I got my revolver out to load. I had just done this when I was hit in the right wrist which knocked it out of my hand. I could not then draw my sword as I had no strength in my right hand, when I rushed forward I got a bullet in my calf and another just above the right knee which brought me down. I then had the satisfaction of seeing a German 20 yards off aiming carefully at me. I was saved by a miracle; the shot hit the solid hilt of my sword, square in the middle, bent it and broke it in halves, the bullet which otherwise would have gone through me was turned off. The shock of the bullet shook my body, and the German seeing that he had hit me, left me for dead.

 

Morritt remained where he lay for the rest of the day and night. ‘Luckily I had fallen on my wounded arm and the arm being slightly twisted, I think the weight of my body stopped the flow of blood and saved me.’ Morritt, and seven of those who survived, were picked up not by the Germans but by civilians who took them to a Franciscan convent for treatment.

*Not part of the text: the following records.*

| Crystal | Symmetry | System | Method | Remark | Computed smallest direct gap [eV] | measured |
|---|---|---|---|---|---|---|
| AgInGeSe<sub>4</sub> | I-4 | [001] axis strained uniaxially by +0.5% | r2SCAN | - | 1.351 | - |
| tetragonal Ba2AgCuTe2F2 | P-4m2 | at 1 GPa | HSE06 | - | 2.374 | - |
| monoclinic silver carbonate | - | under 2.5 GPa | HSE06 | - | 2.776 | - |
| ScGa<sub>5</sub>N<sub>6</sub> | P-4m2 | - | r2SCAN50 | - | 5.969 | - |
| InAl<sub>5</sub>As<sub>3</sub>Sb<sub>3</sub> | P3m1 | (11-20) plane strained biaxially by -1% | LDA | - | 0.253 | - |
| Mg<sub>2</sub>CdZn<sub>2</sub>Se<sub>5</sub> | R3m | (0001) plane strained biaxially by +1% | DD-r2SCANH | - | 2.752 | - |
| TeAsCl | P6<sub>3</sub>mc | [1-100] axis strained uniaxially by -2.4% | DD-RSH-CAM | - | 1.915 | - |
| AlB<sub>3</sub>P<sub>4</sub> | Cm | - | HSE06 | - | 1.591 | - |
| SrCaZr2N4 | P4mm | - | r2SCAN+D3(BJ)-ATM | - | 1.797 | - |
| HgPb3Se3Te | R3m | at 2 GPa | mBJ | - | 0.777 | - |
| Ag<sub>2</sub>Sc<sub>2</sub>S<sub>3</sub>Se | C2 | (001) plane strained biaxially by +2% | PBEsol0 | - | 3.710 | - |
| calcium tungstate | P2/c | (100) plane strained biaxially by -1.6% | DD-RSH-CAM | - | 6.706 | - |
| zinc-blende InP | F-43m | - | LDA | - | 0.562 | band gap 1.35 eV (300 K) |
| BaMg<sub>2</sub>P<sub>2</sub>O<sub>8</sub> | R-3 | - | HSE06 | - | 7.474 | - |
| KLiTe | Pnma | - | HISS | - | 3.709 | - |
| ZnLuNO | Pmma | - | LDA | - | 1.032 | - |
| ScCdAlO4 | R3m | - | HSE06 | - | 3.748 | - |
| Pb<sub>5</sub>S<sub>3</sub>Se<sub>2</sub> | C2/m | - | PBEsol | - | 0.190 | - |
| SrMg2H6 | P4/mmm | at 16 GPa | DD-r2SCANH | - | 4.837 | - |
| CsRbLi2Hg2S4 | Cmm2 | - | AM05 | - | 2.622 | - |
| LaSeCl | Pnma | same cell size and shape as LaTeCl | GW (G0W0 from r2SCAN) | - | 3.241 | - |
| KCd2AlS4 | I-42m | - | DD-RSH-CAM | - | 3.079 | - |
| Sn2GeSi | P-4m2 | -1.5% biaxial strain in the (001) plane, other dimensions held | revTPSS | doubtful: the gap is so narrow that the bands may be crossed or inverted | 0.210 | - |
| half-Heusler TaPtGa | - | [110] axis strained uniaxially by +2% | WC | - | 0.889 | - |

Simulation summary

TaW3Se8 [Pmm2], neutral Ta-on-W antisite (site 3 of 3), 24-atom cell by r²SCAN+D3(BJ) → density of states within about 0.4 eV of the Fermi energy 0.393 states/eV per atom
V2Mo13 [P-1] by HSE12s → density of states within about 0.4 eV of the Fermi energy 0.419 states/eV per atom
amorphous InGaZnO4 quenched at 270 K/ps, O atom (bonded to 1 In, 1 Ga and 2 Zn; 2.66 Å from the defect) at interstitial H (charge -1; as H on metal; nearest metals Ga at 1.6 Å, Zn at 2.5 Å, Zn at 2.8 Å, Ga at 3.1 Å and Ga at 3.2 Å) / LAK on r²SCAN geometries (remark: such values missed their lab check; a learned potential made the glass; usually not the lowest form at this charge) / ¹⁷O quadrupole coupling constant (C_Q): 3.61 MHz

{"compound": "Ni9Al2Si", "space_group": "P4/mmm", "system": "at 1.5 GPa", "method": "SCAN", "DOS within ~0.4 eV of EF [states/eV per atom]": 0.867}
{"compound": "YPt3B2", "space_group": "P6/mmm", "method": "HSE06", "remark": "without LO-TO splitting", "highest-frequency Γ mode without LO–TO splitting [cm⁻¹]": 546}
{"formula": "GaIn4N2Sb3", "sg": "#160", "xc": "MS0", "energy of formation [eV per atom]": 0.24}
{"formula": "Ca3PbS6Sn2", "sg": "#12", "xc": "DFT (PBEsol)", "energy of formation [eV per atom]": -1.36}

A retirement became a retreat. Two days after the Dragoons demonstrated their ‘superiority’ over enemy cavalry, the same men, along with Lancers and Hussars, took part in a wild charge against German machine guns and artillery. It was a frantic attempt to stop enemy infantry from enveloping the left flank of the BEF. Success this time was measured in hours bought for hard-pressed British infantry but at the cost of De Lisle’s 2nd Cavalry Brigade, which was temporarily scattered to the winds. On this occasion, they had been no match for such a blizzard of shells and bullets.

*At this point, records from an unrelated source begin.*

Simulation summary

Formula	Space group	Case	Functional	Remark	Result	experiment
bismuth iron oxide	No. 160	-	PBE	doubtful	computed band gap Eg 0.74 eV	-
magnesium metaniobate	No. 136	-	PBE	-	mean atomic volume 11.7 A^3/atom	MgNb2O6 (Pbcn): volume = 11.31 Å³/atom (diffraction)
lithium chromite	No. 12	-	optB86b-vdW	-	largest single-site spin moment (m_max) 2.685 μ_B	LiCrO2 (R-3m): ordered moment = 2.68 μB (for Cr, give or take 0.13)
CdMgSSe	Pmm2	-	TASK	-	directionally averaged hole effective mass (harmonic mean) 0.586 mₑ	-
Nb₃TiC₂	No. 8	-	PBE	doubtful	density of states within about 0.2 eV of the Fermi energy 0.356 states/eV per atom	-
CoAl	P63/mmc	spins alternating (0001) planes	PBE	-	density of states within about 0.4 eV of the Fermi energy 0.824 states/eV per atom; largest single-site spin moment (m_max) 0.670 μ_B	-
RbTlBi₂O₄	No. 5	-	PBE	-	computed min. direct gap 2.083 eV	-
Fe₃GaO₆	No. 146	(0001) biaxial strain, ε = +1%	mBJ	-	net magnetization 0.50 μ_B/atom	-
TiAgAl₂	No. 123	-	PBE	-	wavenumber of the lowest-lying optical phonon at the Brillouin zone centre (negative if imaginary) 142.2 cm^-1	-
Ba₂Zr₆BCl₁₇	No. 87	under 1.5 GPa	PBEsol	-	volumetric strain -6.473 %	-
SnSi₄Ge₅	No. 160	(0001) biaxial strain, ε = +1%	AM05	-	density of states within about 0.2 eV of the Fermi energy 0.037 states/eV per atom	-
cubic lead zirconium oxide	-	in the BaZrO₃ lattice	PBEsol	-	wavenumber of the lowest-lying optical phonon at the Brillouin zone centre (negative if imaginary) -131.0 cm^-1; mean clamped-ion dielectric constant 6.984; long-wavelength refractive index n∞ averaged over polarisation directions 2.643; birefringence (ne − no) 0.000	unstrained PbZrO3 (Pbam): electronic permittivity = 4.8, refractive index = 2.18 (at 589 nm, middle principal value)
Simulation summary

Task: estimate the DFT-PBEsol result for the (11-20) surface of ordered Cd₀.₅Zn₀.₅O (space group R3m) (6.7 Å film).
Answer: surface energy per unit area 0.75 J/m^2

Q: What does HSE06@PBE give for a sheet of alpha-GeSe (space group Pnma) (2 layers)?
A: The calculated smallest direct gap is 1.480 eV.
When GeSe (Pnma) is measured, the smallest direct gap is 1.52 eV (nanostructure, 4 layers, diffuse reflectance).

Q: What does DFT (LDA) give for neutral Sᵢ in BiS₃Sb₃Te₃ (space group Cm) (30-atom cell)?
A: The calculated largest gap near EF is 0.330 eV and the calculated occupied-unoccupied gap is 0.330 eV.

Task: estimate the MACE-MPA-0 (machine-learned potential) result for the (100) surface of SiGeO4 (space group P21) (4.4 Å film).
Answer: surface energy per unit area 0.46 J/m^2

1. GaBi3O6 (#146): WC electron effective mass m* 1.16 m₀
2. WTaS2Se2 (#8), 2D sheet, 2 ML: PBE+D3(BJ) cleavage energy 0.60 J/m2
Calculated properties

Within r2SCAN meta-GGA, ZrCo₄Ga₃ (#123) is found to have a compression modulus of 160 GPa.

Within r2SCAN+rVV10, Y3Te4 (Pbam) is found to have a compression modulus of 40 GPa.

Within r2SCAN meta-GGA, Hf₂GeSb₃ (#115) is found to have a compression modulus of 100 GPa.

Pd₈TlTe₂ (#12) was studied in r2SCAN meta-GGA, where its compression modulus equals 117 GPa.

β-NaFeO₂ was studied in r2SCAN+U, where its compression modulus equals 77 GPa.

Within GGA-PBEsol, Sc₂N (#166) is found to have a compression modulus of 106 GPa.

Cu₁₂Ga₃Ge (#25) was studied in r2SCAN meta-GGA, where its compression modulus equals 148 GPa.

Within r2SCAN meta-GGA, CaNi₄Ga₂ (#136) is found to have a compression modulus of 129 GPa.

Within r2SCAN+rVV10, YTaGe (#129) is found to have a compression modulus of 115 GPa.

Within DFT-LDA, Hf₃Ni₂Si₃ (#63) is found to have a compression modulus of 191 GPa.

Hf2CoP (P21/m) was studied in r2SCAN meta-GGA, where its compression modulus equals 174 GPa.

CaNi₅B₂ (#71) was studied in r2SCAN meta-GGA, where its compression modulus equals 164 GPa.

Lieutenant Alexander Gallaher of the 4th (Royal Irish) Dragoon Guards was brought down in this charge. His horse fell, pinning him to the ground until, in pain, he struggled free and crawled into a cowshed where three men were already sheltering. In no position to escape, they waited for the enemy to arrive.

 

A German officer and two German soldiers with bayonet on rifles, came through the doorway. In the officer’s hand was a tiny pop-gun of a pistol, which he pointed at each of the four of us as he went from one to the other. Reaching my corner he stooped and relieved me of my revolver and my map-case, the later containing a notebook in which were an entry or two that I knew would hold his big, round blue eyes.
Running through my pockets he came to a purse with seven sovereigns in it. This he tucked back in the pocket of my tunic, then stepped out of the door to examine my notebook in the fading light. Other wounded men were brought in with those slightly injured taken away to help collect the dead and injured, both friend and foe, who still lay on the battlefield.